Nearly eight million Americans were without power as Hurricane Sandy slammed into the East Coast ahead of schedule on Monday.  The mammoth tropical system – which lost Hurricane status (but not Hurricane force) prior to making landfall in New Jersey  – is being blamed for at least sixteen deaths in seven states.

And while Sandy’s impact appears to be less severe than initially feared, it is nonetheless shaping up to be the costliest storm to hit America since Hurricane Katrina ravaged New Orleans in 2005 – with initial damage estimates exceeding the $16 billion price tag associated with 2011’s Hurricane Irene.

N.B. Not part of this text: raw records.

Simulation summary

| compound | system | functional | remark | result |
|---|---|---|---|---|
| xenon–tungsten neutral-atom pair in isolation | lowest electronic state found, head-on collision, by centre-of-mass energy | scalar-relativistic LDA | not checked against measurements | closest-approach distance at 300 eV 1.012 Å; closest-approach distance at 1000 eV 0.754 Å; closest-approach distance at 3000 eV 0.556 Å |
| niobium–barium neutral-atom pair in isolation | lowest electronic state found, head-on collision, by centre-of-mass energy | scalar-relativistic r2SCAN | not checked against measurements | closest-approach distance at 1000 eV 0.711 Å; closest-approach distance at 3000 eV 0.510 Å |
| magnesium–cadmium neutral-atom pair in isolation | lowest electronic state found, head-on collision, by centre-of-mass energy | scalar-relativistic r2SCAN | not checked against measurements | closest-approach distance at 1 eV 2.316 Å; closest-approach distance at 3 eV 1.993 Å; closest-approach distance at 10 eV 1.607 Å; closest-approach distance at 30 eV 1.292 Å; closest-approach distance at 100 eV 1.006 Å; closest-approach distance at 300 eV 0.757 Å |
| silicon–lutetium neutral-atom pair in isolation | lowest electronic state found, head-on collision, by centre-of-mass energy | scalar-relativistic MP2 | not checked against measurements | closest-approach distance at 1000 eV 0.556 Å |
| fluorine–hafnium neutral-atom pair in isolation | lowest electronic state found, head-on collision, by centre-of-mass energy | scalar-relativistic ωB97M-V | not checked against measurements; lacks spin-orbit coupling, which matters here | closest-approach distance at 1 eV 1.388 Å; closest-approach distance at 3 eV 1.351 Å; closest-approach distance at 10 eV 1.257 Å; closest-approach distance at 30 eV 1.105 Å; closest-approach distance at 100 eV 0.888 Å |
| germanium–bromine neutral-atom pair in isolation | lowest electronic state found, head-on collision, by centre-of-mass energy | scalar-relativistic MP2 | not checked against measurements | closest-approach distance at 1 eV 1.748 Å; closest-approach distance at 3 eV 1.679 Å; closest-approach distance at 10 eV 1.529 Å; closest-approach distance at 30 eV 1.322 Å; closest-approach distance at 100 eV 1.049 Å; closest-approach distance at 300 eV 0.815 Å |
| titanium–tungsten neutral-atom pair in isolation | lowest electronic state found, head-on collision, by centre-of-mass energy | scalar-relativistic MP2 | not checked against measurements; lacks spin-orbit coupling, which matters here | closest-approach distance at 100 eV 1.034 Å |
| selenium–niobium neutral-atom pair in isolation | lowest electronic state found, head-on collision, by centre-of-mass energy | scalar-relativistic r2SCAN | not checked against measurements | closest-approach distance at 1 eV 1.767 Å; closest-approach distance at 3 eV 1.712 Å; closest-approach distance at 10 eV 1.584 Å; closest-approach distance at 30 eV 1.392 Å; closest-approach distance at 100 eV 1.124 Å; closest-approach distance at 300 eV 0.867 Å |
| beryllium–strontium neutral-atom pair in isolation | lowest electronic state found, head-on collision, by centre-of-mass energy | scalar-relativistic ωB97M-V | not checked against measurements | closest-approach distance at 1000 eV 0.3441 Å; closest-approach distance at 3000 eV 0.201 Å |
| hydrogen–xenon neutral-atom pair in isolation | lowest electronic state found, head-on collision, by centre-of-mass energy | scalar-relativistic PBE0 | not checked against measurements | closest-approach distance at 1000 eV 0.2115 Å; closest-approach distance at 3000 eV 0.1126 Å |
| helium–iron neutral-atom pair in isolation | lowest electronic state found, head-on collision, by centre-of-mass energy | scalar-relativistic ωB97M-V | not checked against measurements | closest-approach distance at 1000 eV 0.2191 Å; closest-approach distance at 3000 eV 0.1178 Å |
| an isolated pair of neutral Cl and Lu atoms | lowest electronic state found, head-on collision, by centre-of-mass energy | scalar-relativistic Hartree-Fock | not checked against measurements | closest-approach distance at 1000 eV 0.581 Å; closest-approach distance at 3000 eV 0.4122 Å |
| nitrogen–sulfur neutral-atom pair in isolation | lowest electronic state found, head-on collision, by centre-of-mass energy | scalar-relativistic PBE0 | not checked against measurements | closest-approach distance at 1000 eV 0.3173 Å; closest-approach distance at 3000 eV 0.1873 Å |
| carbon–tungsten neutral-atom pair in isolation | lowest electronic state found, head-on collision, by centre-of-mass energy | scalar-relativistic r2SCAN | not checked against measurements | closest-approach distance at 300 eV 0.639 Å; closest-approach distance at 1000 eV 0.4387 Å; closest-approach distance at 3000 eV 0.2916 Å |
| arsenic–antimony neutral-atom pair in isolation | lowest electronic state found, head-on collision, by centre-of-mass energy | scalar-relativistic Hartree-Fock | not checked against measurements | closest-approach distance at 1 eV 2.022 Å; closest-approach distance at 3 eV 1.893 Å; closest-approach distance at 10 eV 1.683 Å; closest-approach distance at 30 eV 1.443 Å; closest-approach distance at 100 eV 1.151 Å; closest-approach distance at 300 eV 0.908 Å |
| copper–selenium neutral-atom pair in isolation | lowest electronic state found, head-on collision, by centre-of-mass energy | scalar-relativistic ωB97M-V | not checked against measurements | closest-approach distance at 1 eV 1.670 Å; closest-approach distance at 3 eV 1.595 Å; closest-approach distance at 10 eV 1.439 Å; closest-approach distance at 30 eV 1.240 Å; closest-approach distance at 100 eV 0.997 Å; closest-approach distance at 300 eV 0.795 Å |
| gallium–bismuth neutral-atom pair in isolation | lowest electronic state found, head-on collision, by centre-of-mass energy | scalar-relativistic PBE0 | not checked against measurements; lacks spin-orbit coupling, which matters here | closest-approach distance at 1 eV 2.021 Å; closest-approach distance at 3 eV 1.890 Å; closest-approach distance at 10 eV 1.671 Å; closest-approach distance at 30 eV 1.433 Å; closest-approach distance at 100 eV 1.164 Å |
| an isolated pair of neutral Br and Hg atoms | lowest electronic state found, head-on collision, by centre-of-mass energy | scalar-relativistic CCSD(T) | not checked against measurements | closest-approach distance at 1 eV 2.070 Å; closest-approach distance at 3 eV 1.933 Å; closest-approach distance at 10 eV 1.714 Å; closest-approach distance at 30 eV 1.472 Å; closest-approach distance at 100 eV 1.193 Å; closest-approach distance at 300 eV 0.952 Å |
| an isolated pair of neutral Ba and Pb atoms | lowest electronic state found, head-on collision, by centre-of-mass energy | scalar-relativistic Hartree-Fock | not checked against measurements; lacks spin-orbit coupling, which matters here | closest-approach distance at 1 eV 2.612 Å; closest-approach distance at 3 eV 2.420 Å; closest-approach distance at 10 eV 2.043 Å; closest-approach distance at 30 eV 1.708 Å; closest-approach distance at 100 eV 1.353 Å |
| nitrogen–nickel neutral-atom pair in isolation | lowest electronic state found, head-on collision, by centre-of-mass energy | scalar-relativistic CCSD(T) | not checked against measurements | closest-approach distance at 1 eV 1.286 Å; closest-approach distance at 3 eV 1.220 Å; closest-approach distance at 10 eV 1.090 Å; closest-approach distance at 30 eV 0.919 Å; closest-approach distance at 100 eV 0.709 Å; closest-approach distance at 300 eV 0.538 Å |
| zinc–hafnium neutral-atom pair in isolation | lowest electronic state found, head-on collision, by centre-of-mass energy | scalar-relativistic ωB97M-V | not checked against measurements | closest-approach distance at 300 eV 0.867 Å; closest-approach distance at 1000 eV 0.652 Å; closest-approach distance at 3000 eV 0.4764 Å |
| an isolated pair of neutral Ge and Y atoms | lowest electronic state found, head-on collision, by centre-of-mass energy | scalar-relativistic PBE0 | not checked against measurements | closest-approach distance at 1 eV 1.943 Å; closest-approach distance at 3 eV 1.837 Å; closest-approach distance at 10 eV 1.629 Å; closest-approach distance at 30 eV 1.384 Å; closest-approach distance at 100 eV 1.096 Å; closest-approach distance at 300 eV 0.840 Å |
| an isolated pair of neutral Y and W atoms | lowest electronic state found, head-on collision, by centre-of-mass energy | scalar-relativistic CCSD(T) | not checked against measurements | closest-approach distance at 300 eV 0.939 Å; closest-approach distance at 1000 eV 0.699 Å |
| an isolated pair of neutral Rb and W atoms | lowest electronic state found, head-on collision, by centre-of-mass energy | scalar-relativistic CCSD(T) | not checked against measurements | closest-approach distance at 300 eV 0.939 Å; closest-approach distance at 1000 eV 0.691 Å |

Simulation summary

We ran r2SCAN on an As-on-Ge substitution (4-fold site) in orthorhombic Ca$_2$Cu$_4$PtGe$_3$ in C222, no. 21 (on 1 of 9 sublattice sites) and found that its electronic density of states near the Fermi level (within about 0.4 eV) is 0.368 states/eV per atom.
We ran LDA on a Co-on-Ti substitution in B11 TiAu in P4/nmm, no. 129 (on 1 of 16 sublattice sites) and found that its electronic density of states near the Fermi level (within about 0.4 eV) is 0.746 states/eV per atom.
We ran HSE06+D3(BJ) on a neutral missing S atom (next to 1 Nb and 2 Sn) in monoclinic SnHfNb$_2$S$_8$ in P2/m, no. 10 (supercell size: 24 atoms) and found that its electronic density of states near the Fermi level (within about 0.4 eV) is 0.282 states/eV per atom.
When orthorhombic Nb$_4$SiC$_2$ in Cmcm, no. 63 is calculated with PBEsol, the electronic density of states near the Fermi level (within about 0.4 eV) is 0.407 states/eV per atom.
When a Hf-on-Ta substitution (site 3 of 3) in tetragonal Ta$_5$Ru$_3$ in P4/mmm, no. 123 (on 1 of 20 sublattice sites) is calculated with PBEsol, the electronic density of states near the Fermi level (within about 0.4 eV) is 0.915 states/eV per atom.
When a Ge-on-As substitution (5-fold site) in orthorhombic Ba$_2$Ag$_4$SbAs$_3$ in C222, no. 21 (on 1 of 9 sublattice sites) is calculated with HSE12s, the electronic density of states near the Fermi level (within about 0.4 eV) is 0.285 states/eV per atom.
We ran r²SCAN+SOC on orthorhombic Ti$_2$Si$_3$ in Fmmm, no. 69 and found that its electronic density of states near the Fermi level (within about 0.4 eV) is 0.330 states/eV per atom.
We ran HSE06 on In substituting for Mg in BaMgAl3 in I-4m2 (1 in 9) and found that its electronic density of states near the Fermi level (within about 0.4 eV) is 0.275 states/eV per atom.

Mn substituting for Al at the Σ5 (310)[001] symmetric tilt grain boundary in IrAl with the CsCl structure (solute on the most highly compressed Al site, 0.85 nm² of boundary per solute atom) was studied in r2SCAN meta-GGA (remark: not checked against measurements), where its ΔE_seg from a substitutional site in bulk IrAl (negative = attractive) equals 0.49 eV.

Hurricane Sandy makes landfall in New Jersey.

With a record-setting 13-foot storm surge leading the way, Sandy left huge swaths of the Eastern Seaboard underwater.

“Historic and life-threatening coastal flooding,” is how the National Weather Service described it.

The storm also shut down trading on the New York Stock Exchange for the second consecutive day on Tuesday – marking the first time since 1888 that U.S. financial markets have been closed on consecutive days due to weather.  Also, all three New York area airports – Kennedy, LaGuardia and Newark Liberty – remained closed on Tuesday as the storm cancelled more than 17,000 flights (and counting).

Officially, Sandy was a “post tropical cyclone” when it made landfall over Atlantic City, New Jersey at around 7:00 p.m. on Monday – more than seven hours ahead of schedule.  Of course this “post tropical” designation was the result of the storm’s convergence with another weather system – and was made based on its temperature and shape, not its strength.  The gigantic system – spanning more than 1,000 miles – was still packing maximum sustained winds of more than 90 miles per hour when it hit the coast.

In fact coastal wind warnings associated with Sandy stretched from Florida all the way to New Brunswick, Canada – and as far west as Chicago.

While her strength is diminished, Sandy is still packing tropical force winds as it moves through Pennsylvania en route to Upstate New York and – later – Canada.